International Workplace Group plc (IWG.L) Stock Analysis

A global flex-work leader being priced like a distressed landlord—while rapidly “hotelizing” into a capital-light, fee-driven platform with significant re-rating and buyback upside.

Overview

IWG is the dominant global leader in flexible workspace, operating ~4,000 locations across 120+ countries and serving everyone from freelancers to Fortune 500 enterprises. Despite this scale and institutional customer base, the market still often values IWG like a distressed commercial landlord—an overhang reinforced by lease-accounting optics and the sector’s reputational damage after WeWork.

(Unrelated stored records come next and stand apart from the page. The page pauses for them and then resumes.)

Si 8.151 9.632 -2.373
Si 4.176 2.275 -2.274
Al 4.905 5.343 -2.272
Si 0.024 9.588 -2.348
O 9.116 8.424 -1.78
O 6.654 9.394 -1.776
O 0.544 11.04 -1.744
O 2.768 1.739 -1.606
O 4.641 3.693 -1.599
O 0.884 8.486 -1.596
O 3.301 5.979 -1.323
O 10.97 6.457 -1.209
O 0.066 1.72 -1.102
O -0.218 4.759 -1.133
O 5.711 6.42 -1.086
O 4.151 8.782 -1.131
O 4.102 11.933 -1.09
O 1.382 13.49 -1.078
O 8.314 4.735 -1.002
Sr 2.407 4.058 -0.092
Ta 4.098 7.149 -0.078
Sr 2.276 10.114 -0.11
Ta 0.025 0.141 -0.022
Sr 7.629 7.239 0.037
O 2.552 7.834 0.969
O 4.016 5.597 1.235
O 5.48 7.891 1.258
O 3.96 10.236 1.684
Al 5.197 5.404 2.486

O in place of one Ta atom (Al9O43Si6Sr9Ta2, charge +1, atomic moments summing to 1.7 μB), loosely relaxed in r2SCAN:
69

The core change since 2019 (accelerating through 2024–2025) is a pivot toward a capital-light, hotel-style model: rather than taking long leases and funding fit-outs, IWG increasingly partners with landlords who fund capex while IWG operates centers for management fees and incentives or franchise royalties. This materially improves risk-adjusted returns and should raise ROIC, while the legacy company-owned network continues to provide cash flow and operational leverage as occupancy rises above breakeven. A third, underappreciated profit stream comes from high-margin digital and professional services such as virtual offices and on-demand meeting rooms/day passes. By early 2026, fundamentals are strengthening—record system-wide revenue ($1.1bn in Q3 2025), strong fee growth, margin improvement, and meaningful buybacks—yet the stock still trades at a depressed ~6.5x forward EBITDA, setting up a potential re-rating if investors come to view IWG as a service platform rather than a lease-heavy operator.